EXTRACT PROVIDED below:
Friendship | Teen Ink

Friendship

May 5, 2009
By ChrissyO SILVER, Gibsonia, Pennsylvania
ChrissyO SILVER, Gibsonia, Pennsylvania
7 articles 0 photos 4 comments

Friendship is one of the most important things in anyone's life. However, friendships seem to be strongest and encouraged the most at different times and ages in a person's life; and weak and unimportant at others. However, friendship is a basic human need: the need to accepted and loved.

At the early stages of school, namely preschool and kindergarten, friendships are encouraged and cultivated. Little children are usually the most accepting of others, and friendships are easily made and kept. Later, when the children grow up and become more skeptical and need more from their friends than just sitting by them at lunchtime, friendships start to evolve and show their true colors. Teenagers may find that they just don't have anything in common anymore with people who might have been their friends since kindergarten. New friends are made, and only the test of time will tell who stood by their side while they wept, or who would leave. There's a saying that, "You don't go to school to find your husband, you go to find your bridesmaids."

When two best friends since kindergarten grow up and suddenly find that friendship is not at the top of their priority list anymore, friendships can fade. All of a sudden, friendship falls somewhere down the list between cooking for your family, working, or reading. Friendship is still encouraged by society, but adults just don't have time to sit down and call up an old friend and chat for hours about how their lives have been. A recent study found that parents of teenagers have about 4.7 friends, while retired citizens have about 6 friends. What happened to the groups of fifteen or twenty friends we all had in high school and college? Why has friendship slipped so far down the list or priorities, if all of us still value it so much? 95% of adults still say that they wish they had more close friends. What happened?

All of the humans on planet Earth have similar needs: food, water, shelter, etc., but one of the most important things on the list of human needs is acceptance. Everyone wants to feel like they belong; accepted, and loved. Of course family can provide us with all of these things, but friendships are the only time when we can test whether people actually love, accept, and want to be around us. We expect this from family; but friends don't come pre-made. Making friends is a kind of test-drive for your personality: what kind of people do you like to be around? Which types of humor do you find funny? Friendship is the type of love and acceptance that is gained and earned, not simply given unconditionally by your family.
End of EXTRACT PROVIDED.
▶ _ACTIVITY_
List the three activities that the text on friendship names in the sentence beginning "All of a sudden, friendship falls somewhere down the list".
DATA below:
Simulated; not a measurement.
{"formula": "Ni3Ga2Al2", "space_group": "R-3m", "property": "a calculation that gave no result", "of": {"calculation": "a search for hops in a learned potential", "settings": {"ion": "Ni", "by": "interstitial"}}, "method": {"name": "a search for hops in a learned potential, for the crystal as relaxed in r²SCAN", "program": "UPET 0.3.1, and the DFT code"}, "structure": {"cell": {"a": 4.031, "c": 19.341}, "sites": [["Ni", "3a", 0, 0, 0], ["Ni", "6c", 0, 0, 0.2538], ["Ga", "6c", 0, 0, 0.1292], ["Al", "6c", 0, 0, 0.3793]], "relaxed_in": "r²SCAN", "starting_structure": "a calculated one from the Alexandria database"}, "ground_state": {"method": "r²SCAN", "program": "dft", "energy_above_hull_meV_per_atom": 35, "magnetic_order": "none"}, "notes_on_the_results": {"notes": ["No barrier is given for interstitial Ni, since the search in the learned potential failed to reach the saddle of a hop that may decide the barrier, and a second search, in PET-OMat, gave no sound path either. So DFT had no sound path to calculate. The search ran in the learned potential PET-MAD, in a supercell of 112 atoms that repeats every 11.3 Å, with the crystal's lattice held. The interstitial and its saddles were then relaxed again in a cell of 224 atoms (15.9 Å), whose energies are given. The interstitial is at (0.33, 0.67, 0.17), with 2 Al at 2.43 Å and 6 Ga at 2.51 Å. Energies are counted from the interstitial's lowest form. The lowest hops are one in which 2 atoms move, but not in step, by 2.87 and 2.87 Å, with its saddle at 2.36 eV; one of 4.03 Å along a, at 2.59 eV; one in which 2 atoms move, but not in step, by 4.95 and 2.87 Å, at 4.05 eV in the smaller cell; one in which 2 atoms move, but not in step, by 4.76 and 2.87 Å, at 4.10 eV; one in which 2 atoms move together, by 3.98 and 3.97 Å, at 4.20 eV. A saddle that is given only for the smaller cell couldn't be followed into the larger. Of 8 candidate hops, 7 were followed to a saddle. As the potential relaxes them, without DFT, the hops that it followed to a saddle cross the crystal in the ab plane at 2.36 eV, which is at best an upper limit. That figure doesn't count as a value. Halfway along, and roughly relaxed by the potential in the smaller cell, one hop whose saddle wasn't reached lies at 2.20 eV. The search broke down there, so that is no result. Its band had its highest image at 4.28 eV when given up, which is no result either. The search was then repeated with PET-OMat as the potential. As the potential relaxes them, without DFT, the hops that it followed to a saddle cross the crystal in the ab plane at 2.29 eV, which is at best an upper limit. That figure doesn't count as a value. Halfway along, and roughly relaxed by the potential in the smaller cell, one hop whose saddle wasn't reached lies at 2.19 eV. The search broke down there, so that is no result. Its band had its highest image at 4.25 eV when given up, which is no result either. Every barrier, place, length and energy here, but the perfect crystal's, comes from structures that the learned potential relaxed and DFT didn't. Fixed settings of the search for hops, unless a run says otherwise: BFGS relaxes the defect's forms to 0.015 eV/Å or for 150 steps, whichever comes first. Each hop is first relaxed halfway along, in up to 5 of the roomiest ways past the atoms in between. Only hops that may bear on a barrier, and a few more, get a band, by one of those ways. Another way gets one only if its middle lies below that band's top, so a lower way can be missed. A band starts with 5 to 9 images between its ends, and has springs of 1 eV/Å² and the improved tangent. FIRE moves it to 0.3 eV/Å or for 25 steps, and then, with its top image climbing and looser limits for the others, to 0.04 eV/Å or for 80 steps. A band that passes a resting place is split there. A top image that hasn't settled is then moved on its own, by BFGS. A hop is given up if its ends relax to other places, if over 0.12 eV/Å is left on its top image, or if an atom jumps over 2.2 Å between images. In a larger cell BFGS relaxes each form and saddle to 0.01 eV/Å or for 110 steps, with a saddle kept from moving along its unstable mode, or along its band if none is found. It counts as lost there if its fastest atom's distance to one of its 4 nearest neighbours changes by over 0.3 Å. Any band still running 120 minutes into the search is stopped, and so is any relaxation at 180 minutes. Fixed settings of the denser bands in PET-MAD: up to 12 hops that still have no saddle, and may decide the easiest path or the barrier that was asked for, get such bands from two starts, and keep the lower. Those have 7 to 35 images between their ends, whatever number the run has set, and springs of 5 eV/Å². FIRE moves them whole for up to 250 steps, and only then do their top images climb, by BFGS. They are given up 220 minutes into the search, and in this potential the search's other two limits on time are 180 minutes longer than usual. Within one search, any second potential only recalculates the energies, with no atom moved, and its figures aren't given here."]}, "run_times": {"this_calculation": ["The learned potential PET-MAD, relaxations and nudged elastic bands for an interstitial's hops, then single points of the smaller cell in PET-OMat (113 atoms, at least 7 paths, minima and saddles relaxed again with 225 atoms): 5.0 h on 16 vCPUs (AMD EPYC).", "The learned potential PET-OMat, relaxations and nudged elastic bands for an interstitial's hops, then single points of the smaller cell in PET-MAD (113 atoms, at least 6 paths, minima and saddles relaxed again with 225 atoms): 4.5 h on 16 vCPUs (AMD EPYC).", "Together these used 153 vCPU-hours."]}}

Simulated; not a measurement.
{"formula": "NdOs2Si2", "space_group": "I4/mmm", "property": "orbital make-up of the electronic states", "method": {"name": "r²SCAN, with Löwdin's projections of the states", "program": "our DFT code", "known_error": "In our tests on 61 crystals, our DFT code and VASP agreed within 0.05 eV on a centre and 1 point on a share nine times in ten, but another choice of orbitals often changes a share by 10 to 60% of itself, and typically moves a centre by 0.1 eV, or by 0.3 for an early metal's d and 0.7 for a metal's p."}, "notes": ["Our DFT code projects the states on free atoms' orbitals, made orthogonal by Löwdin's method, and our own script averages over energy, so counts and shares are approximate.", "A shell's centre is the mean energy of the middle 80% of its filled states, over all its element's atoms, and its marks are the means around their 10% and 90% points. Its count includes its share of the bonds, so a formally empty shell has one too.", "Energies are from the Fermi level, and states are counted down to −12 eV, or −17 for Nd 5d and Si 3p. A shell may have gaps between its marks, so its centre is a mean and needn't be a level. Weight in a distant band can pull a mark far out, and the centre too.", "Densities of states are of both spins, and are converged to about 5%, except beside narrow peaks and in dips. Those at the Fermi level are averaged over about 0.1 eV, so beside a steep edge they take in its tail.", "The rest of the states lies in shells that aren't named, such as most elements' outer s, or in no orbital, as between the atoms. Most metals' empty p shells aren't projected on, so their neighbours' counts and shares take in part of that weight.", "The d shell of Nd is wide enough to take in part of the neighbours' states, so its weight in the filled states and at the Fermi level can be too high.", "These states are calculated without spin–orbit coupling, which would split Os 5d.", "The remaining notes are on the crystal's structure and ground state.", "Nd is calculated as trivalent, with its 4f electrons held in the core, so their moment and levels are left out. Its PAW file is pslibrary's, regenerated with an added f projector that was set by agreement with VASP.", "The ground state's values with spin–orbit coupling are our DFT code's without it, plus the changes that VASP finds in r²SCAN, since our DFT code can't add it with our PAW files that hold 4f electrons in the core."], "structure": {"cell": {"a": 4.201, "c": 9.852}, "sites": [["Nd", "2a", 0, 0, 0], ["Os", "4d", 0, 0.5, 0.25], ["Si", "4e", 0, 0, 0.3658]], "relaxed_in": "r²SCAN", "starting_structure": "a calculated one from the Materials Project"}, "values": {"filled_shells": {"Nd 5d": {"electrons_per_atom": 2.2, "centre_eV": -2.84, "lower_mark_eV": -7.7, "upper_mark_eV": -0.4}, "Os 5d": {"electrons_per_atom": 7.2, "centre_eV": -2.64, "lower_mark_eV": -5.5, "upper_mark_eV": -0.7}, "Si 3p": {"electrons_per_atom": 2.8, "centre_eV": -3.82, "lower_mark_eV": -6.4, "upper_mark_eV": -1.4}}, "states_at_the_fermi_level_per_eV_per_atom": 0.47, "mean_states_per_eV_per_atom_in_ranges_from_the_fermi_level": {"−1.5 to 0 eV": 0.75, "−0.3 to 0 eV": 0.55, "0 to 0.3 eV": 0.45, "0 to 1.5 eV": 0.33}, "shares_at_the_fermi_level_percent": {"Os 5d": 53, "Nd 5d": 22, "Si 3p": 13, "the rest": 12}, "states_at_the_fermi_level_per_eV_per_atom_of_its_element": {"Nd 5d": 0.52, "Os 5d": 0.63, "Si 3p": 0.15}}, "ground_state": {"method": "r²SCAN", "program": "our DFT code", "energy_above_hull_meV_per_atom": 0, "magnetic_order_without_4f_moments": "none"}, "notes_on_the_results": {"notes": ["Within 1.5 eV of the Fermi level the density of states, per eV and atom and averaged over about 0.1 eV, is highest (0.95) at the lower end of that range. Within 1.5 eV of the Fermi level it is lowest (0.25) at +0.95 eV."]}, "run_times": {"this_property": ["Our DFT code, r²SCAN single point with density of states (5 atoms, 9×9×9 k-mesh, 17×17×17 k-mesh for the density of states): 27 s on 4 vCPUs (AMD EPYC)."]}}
End of DATA.
▶ _TASK SOLUTION_
- cooking for your family
- working
- reading